Sheryl shares her observations and reflections from the trip.

I was inspired to pursue the Social Impact Fellowship supported by the Centre for International and Professional Experience (CIPE) after experiencing another CIPE initiative, the Week 7 Learning Across Boundaries trip to Banda Aceh, Indonesia which was an exciting academic opportunity that combined my interests in anthropology and psychology.

With much anticipation, I roped in my friend, Ami, who shares an interest in particularly large-scale attacks on psychosocial consciousness such as the 2004 tsunami that hit Banda Aceh. We travelled to Aceh from 20 May to 2 June 2014 to explore the psychosocial recovery of youth in the post-conflict and post-trauma society, specifically the role of religion in aiding recovery and women as community leaders.

To facilitate our research, our Rector Professor Brian G McAdoo linked us up with Dr. Patrick Daly from NUS University Scholars Programme (USP), who was working under a research project titled “The Aftermath of Aid”, funded by the Earth Observatory of Singapore. I also had the opportunity of being mentored byand working with distinguished professors such as Dr. Jesse Grayman from Nanyang Technological University (NTU) and others from National University of Singapore (NUS) and Yale-NUS.

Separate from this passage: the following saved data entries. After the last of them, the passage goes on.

Crystal record: CuPt4Ni3 (I4/mmm)

CuPt4Ni3 was built from RuPt4Ni3 (I4/mmm) by replacing Ru by Cu.

The DFT code relaxed the cell in r2SCAN, with the DFT code's soft PAW datasets, plane waves to 500 eV, Gaussian smearing of 0.1 eV. A copy was also relaxed with PBEsol and the machine-learned potential MACE-MPA-0.

Computing times, on virtual CPUs of a shared AMD EPYC server
Method | k-points | One run
r2SCAN | 10×10×10 | 2.7 min on 1 CPU
PBEsol | 10×10×10 | 96 s on 1 CPU
r2SCAN+rVV10 | 10×10×10 | 64 s on 2 CPUs
MACE-MPA-0 | n/a | under 1 s on 1 CPU
PBEsol+DMFT (w2dynamics) | 10×10×10 | not given
One run is the wall time to compute the 8-atom cell from scratch, at fixed geometry with those k-points, plus any analysis of its bands, orbitals and charges, which differs between methods. DMFT's k-points and times are for primitive cells, which can have fewer atoms, and one run covers its bands and all the iterations of its loop.

r2SCAN tends to overstate a metal's moments. The density of states is a broadened average over interpolated bands, and can be 20% or more from the value at the Fermi level itself. The spins were started parallel, and another order may lie lower.

The crystal is tetragonal (I4/mmm). Its primitive cell in POSCAR format:
CuPt4Ni3
1.0
-3.8496 0 0
0 3.8496 0
1.9248 -1.9248 -7.1321
Ni Cu Pt
3 1 4
Direct
0 0 0
0.7497 0.7497 0.4995
0.2503 0.2503 0.5005
0.5 0.5 0
0.8736 0.3736 0.7473
0.1264 0.6264 0.2527
0.3736 0.8736 0.7473
0.6264 0.1264 0.2527

Property | Method and value
Formation energy (eV/atom) | r2SCAN gives −0.138, PBEsol gives −0.088, MACE-MPA-0 gives −0.098
Spin moment per atom (μB) | r2SCAN gives 0.52, PBEsol gives 0.39
Volume per atom (Å³) | r2SCAN gives 13.21, PBEsol gives 12.94, MACE-MPA-0 gives 13.48
Bulk modulus (GPa) | r2SCAN gives 228, PBEsol gives 243, MACE-MPA-0 gives 208
Density of states at E_F (states/eV per atom) | r2SCAN gives 0.84, PBEsol gives 1.34
Shear modulus (GPa) | r2SCAN gives 92, PBEsol gives 94, MACE-MPA-0 gives 78

It has no band gap in r2SCAN, and the states at the Fermi level are mainly Ni d and Pt d. Dynamical mean-field theory (PBEsol+DMFT in w2dynamics; U = 8.5 eV and J = 0.93 eV on Ni d) describes the paramagnet at 600 K. Such results depend on U and J. The paramagnet is a Fermi liquid. It has a mass enhancement of 1.6 and no large unscreened d moment.

At 0 K, PBEsol finds no imaginary vibration at the zone centre.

MoLi7 (Fm-3m)

This crystal was modelled from MoZn7 (Fm-3m) by replacing Zn by Li.

Method
GPAW relaxed the cell in PBEsol, with GPAW's PBE PAW data sets, plane waves to 500 eV, Gaussian smearing of 0.1 eV. A copy was also relaxed with the machine-learned potential PET-OMat-S.

Computing times, on virtual CPUs of a shared server
Method | k-points | One run
PBEsol (GPAW) | 8×8×8 | 65 s on 2 CPUs
PET-OMat-S | n/a | under 1 s on 1 CPU
One run is the wall time to compute the 8-atom cell from scratch, at fixed geometry with those k-points, plus any analysis of its bands, orbitals and charges, which differs between methods.

The density of states is a broadened average over interpolated bands, and can be 20% or more from the value at the Fermi level itself. Bulk MoLi7 was computed with parallel spins. At its relaxed geometry under PBEsol, the lower of two antiparallel starts ends about 100 meV per magnetic atom higher, and no other order was tried.

Structure
The crystal is cubic, Fm-3m (No. 225), with a = 8.313 Å. Its sites are Li 24d (0, 1/4, 1/4), 4b (0, 0, 1/2); Mo 4a (0, 0, 0).

Properties
Property | PBEsol | PET-OMat-S
Formation energy (eV/atom) | 0.412 | 0.370
Spin moment per atom (μB) | 0.41 | n/a
Volume per atom (Å³) | 17.95 | 17.97
Bulk modulus (GPa) | n/a | 22
Density of states at E_F (states/eV per atom) | 0.48 | n/a

It has no band gap in PBEsol. In VASP, PBEsol gives a volume per atom of 17.59 Å³.

Stability
At 0 K, PET-OMat-S finds no imaginary vibration in a supercell of 64 atoms. In PBEsol it is unstable against its elements.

Computed properties of Ta2Mo5 (C2/m)

The starting structure is a calculated one from the Alexandria database (agm003258748).

r2SCAN: meta-GGA DFT (our DFT code), gave the structure
PBEsol: plane-wave DFT (our DFT code), relaxed for itself
RPA@r2SCAN: random-phase approximation (VASP), at the r2SCAN geometry
PET-OMAD-S: machine-learned potential, relaxed for itself

Computing times, on virtual CPUs of a shared AMD EPYC server
Method | k-points | One run
r2SCAN (our DFT code) | 13×13×6 | 2.1 min on 1 CPU
r2SCAN (VASP) | 13×13×6 | not given
PBEsol (our DFT code) | 13×13×6 | 74 s on 1 CPU
r2SCAN-L (VASP) | 13×13×6 | not given
r2SCAN+SOC (our DFT code) | 13×13×6 | 2.5 min on 4 CPUs
HSE06 (our DFT code) | 11×11×5 | 69 s on 8 CPUs
RPA@r2SCAN (VASP) | n/a | not given
PET-OMAD-S | n/a | under 1 s on 1 CPU
One run is the wall time to compute the 7-atom cell from scratch, at fixed geometry with those k-points, plus any analysis of its bands, orbitals and charges, which differs between methods. The RPA's time for a cell covers about twenty starts of its program, on the primitive cell and several k-meshes, which count as one run.

The RPA's numerical error is about 5 meV per atom in a crystal with a clear gap and 15 in one without, or at times three times that, so it doesn't resolve smaller differences. The density of states is a broadened average over interpolated bands, and can be 20% or more from the value at the Fermi level itself.

data_Ta2Mo5
_symmetry_space_group_name_H-M 'C2/m'
_symmetry_Int_Tables_number 12
_cell_length_a 10.112
_cell_length_b 3.185
_cell_length_c 7.12
_cell_angle_alpha 90
_cell_angle_beta 98.09
_cell_angle_gamma 90
loop_
_atom_site_label
_atom_site_fract_x
_atom_site_fract_y
_atom_site_fract_z
Mo1 0 0 0
Mo2 0.147 0 0.427
Mo3 0.7113 0 0.1404
Ta1 0.4292 0 0.2859

Formation energy (eV/atom): r2SCAN gives −0.151, PBEsol gives −0.143, RPA@r2SCAN gives −0.141, PET-OMAD-S gives −0.127
Volume per atom (Å³): r2SCAN gives 16.22, PBEsol gives 15.90, PET-OMAD-S gives 15.91
Bulk modulus (GPa): PET-OMAD-S gives 238
Density of states at E_F (states/eV per atom): r2SCAN gives 0.46, PBEsol gives 0.49
Highest phonon at Γ (cm⁻¹): PBEsol gives 263, PET-OMAD-S gives 259

It has no band gap in r2SCAN, and the states at the Fermi level are mainly Mo d. It has none in HSE06 either.

At 0 K, PBEsol finds no imaginary vibration at the zone centre.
Tetragonal FrLiMgTe2 from first principles

The starting structure is a guess, made by putting other elements into another crystal's structure, with its cell estimated from like compounds, by learned potentials and a fit to DFT's volumes.

Structure relaxed by HSE06 in our DFT code. Relaxed separately: r2SCAN (our DFT code) and the machine-learned potential PET-MAD-S 1.6.

Computing times, on virtual CPUs of a shared AMD EPYC server
Method | k-points | One run
HSE06 (our DFT code) | 6×6×6 | 65 s on 4 CPUs
HSE06 (VASP) | 3×3×3 | not given
r2SCAN (our DFT code) | 6×6×6 | 45 s on 1 CPU
r2SCAN+D3(BJ)-ATM (our DFT code) | 6×6×6 | 22 s on 1 CPU
HISS (our DFT code) | 3×3×3 | 46 s on 1 CPU
PET-MAD-S 1.6 | n/a | under 1 s on 1 CPU
One run is the wall time to compute the 5-atom cell from scratch, at fixed geometry with those k-points, plus any analysis of its bands, orbitals and charges, which differs between methods. Semilocal runs correct the energies, forces and stresses of HSE06 (VASP) for a coarse k-mesh, and a single run's time leaves them out.

Spin-orbit coupling is left out of the properties listed below, though the crystal holds Te.

The crystal is tetragonal (I-4m2). Its primitive cell in fractional coordinates:
a, b, c = 4.667, 4.667, 8.648 Å; α, β, γ = 74.34°, 74.34°, 90°
Li 0.25 0.75 0.5
Mg 0.75 0.25 0.5
Te 0.3488 0.3488 0.3023
Te 0.6512 0.6512 0.6977
Fr 0 0 0

Li has 4 Te at 2.82 Å; Mg has 4 Te at 2.82 Å.

Property | Method and value
Band gap (eV) | HSE06 gives 3.08, r2SCAN gives 2.91
Formation energy (eV/atom) | HSE06 gives −1.197, r2SCAN gives −1.255, PET-MAD-S 1.6 gives −1.243
Volume per atom (Å³) | HSE06 gives 34.82, r2SCAN gives 34.92, PET-MAD-S 1.6 gives 34.76
Bulk modulus (GPa) | PET-MAD-S 1.6 gives 19
Harmonic-mean electron mass (m_e) | r2SCAN gives 0.213

In HSE06 the gap is direct; the valence edge is mainly Te p; the conduction edge is mainly Te s and Mg s. r2SCAN+D3(BJ)-ATM in our DFT code disagrees on the harmonic-mean electron mass, giving 0.380 m_e.

At 0 K, PBEsol in our DFT code finds no imaginary vibration at the zone centre.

Tetragonal CaYZn from first principles

This crystal was modelled from CaLaZn (I4mm) by replacing La by Y.

Our DFT code relaxed the cell in r2SCAN, with our DFT code's soft PAW datasets, plane waves to 500 eV, Gaussian smearing of 0.1 eV. A copy was also relaxed with the hybrid HSE06 (our DFT code).

Computing times, on virtual CPUs of a shared AMD EPYC server
Method | k-points | One run
r2SCAN (our DFT code) | 10×10×10 | 36 s on 1 CPU
r2SCAN+SOC (our DFT code) | 10×10×10 | 69 s on 1 CPU
rMS-RPBEl (VASP) | 10×10×10 | not given
HSE06 (our DFT code) | 8×8×8 | 27 s on 4 CPUs
One run is the wall time to compute the 3-atom cell from scratch, at fixed geometry with those k-points, plus any analysis of its bands, orbitals and charges, which differs between methods.

The plasma energy is the unscreened one, from the bands' slopes on the Fermi surface, which was sampled on a fine grid of its own, and not on the k-mesh. It is not the plasmon's energy, which is shifted by transitions between bands. Among metals that have been measured, Drude fits to optical data mostly come within 10% of such values for simple and noble metals. They are up to about 40% lower for transition metals and their compounds, and lower still for strongly correlated ones. The mean over directions is a root mean square. The resistivity is only the part that phonons cause in a perfect, ordered crystal, by the Boltzmann equation with harmonic phonons and no thermal expansion. In tests, half of 74 compounds measured 1.1 to 2 times r2SCAN's value, or 1.2 to 2.1 times PBEsol's, in part from their defects. A quarter measured more, carbides often several times as much, and a few about a third less than was computed. With a mean free path under about 3 nm a real metal's resistivity begins to saturate. That is left out, and may be why PBEsol puts titanium's and vanadium's about 25% high. Vanadium's is 60% high in r2SCAN, which makes its coupling too strong. The mean over directions is the inverse of the mean conductivity, and is near a polycrystal's value. HSE06 tends to make a metal's bands too wide and its moments too large, so a GGA is often nearer to measurement.

The crystal is tetragonal (I4mm). Its primitive cell in POSCAR format:
CaYZn
1.0
-3.6003 0 0
0 3.6003 0
1.8001 -1.8001 -6.5386
Ca Zn Y
1 1 1
Direct
0.0039 0.0039 0.0077
0.3564 0.3564 0.7127
0.7324 0.7324 0.4648

At 0 K, r2SCAN finds no imaginary vibration in a supercell of 192 atoms.

Property | r2SCAN | HSE06
Formation energy (eV/atom) | −0.194 | −0.168
Volume per atom (Å³) | 28.25 | 28.83
Resistivity from phonons at 300 K (mean over directions), in μΩ cm | 56.3 | n/a
Drude plasma energy (mean over directions), in eV | 2.98 | n/a

It has no band gap in r2SCAN. It has none in HSE06 either. PBEsol in our DFT code disagrees on the resistivity from phonons at 300 K (mean over directions), giving 88.2 μΩ cm.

When the tsunami happened, Banda Aceh was experiencing a 30-year separatist conflict. The natural disaster, although it devastated the area, also effectively ended the conflict which many locals felt was the “will of God”. Through group interviews, we were able to understand different perspectives on how the Acehnese viewed Acehnese separatism and the current ceasefire across different social strata.

One perspective shared by a group of youth entrepreneurs was how the Acehnese needed to put the conflict of the past behind them and work with Jakarta in a bid for a more everlasting peace and progress in Aceh. Known as “The Leader”, this group aims to facilitate and create change by supporting the ambitions and aspirations of youth at the community level in Aceh.

We also met the head official from the Aceh Provincial Government Officials -Women and Children’s Branch, who spoke about the current role of women in their society. After the conflict and tsunami, the Acehnese women seized the opportunity to assert themselves. An interesting phenomenon also surfaced – female imams stepped up to fill the vacuum of authority after many husbands and male community leaders perished in the tsunami.

We concluded that the Acehnese spirit is strong and will endure through these unprecedented changes of modernity influx. Although the fabric of their society is seemingly torn by conflict and disaster in recent history, religion is an effective buffer and social bond connecting the Acehnese people across generations. Additoinally, women have shown an especially enduring and innovative spirit through tough times.

By the end of this transformative fellowship, both Ami and I felt equipped with many invaluable skills in research and fieldwork from conducting interviews to managing focus groups to witnessing the resilience and tenacity of the Acehnese people that will stay with us for a lifetime.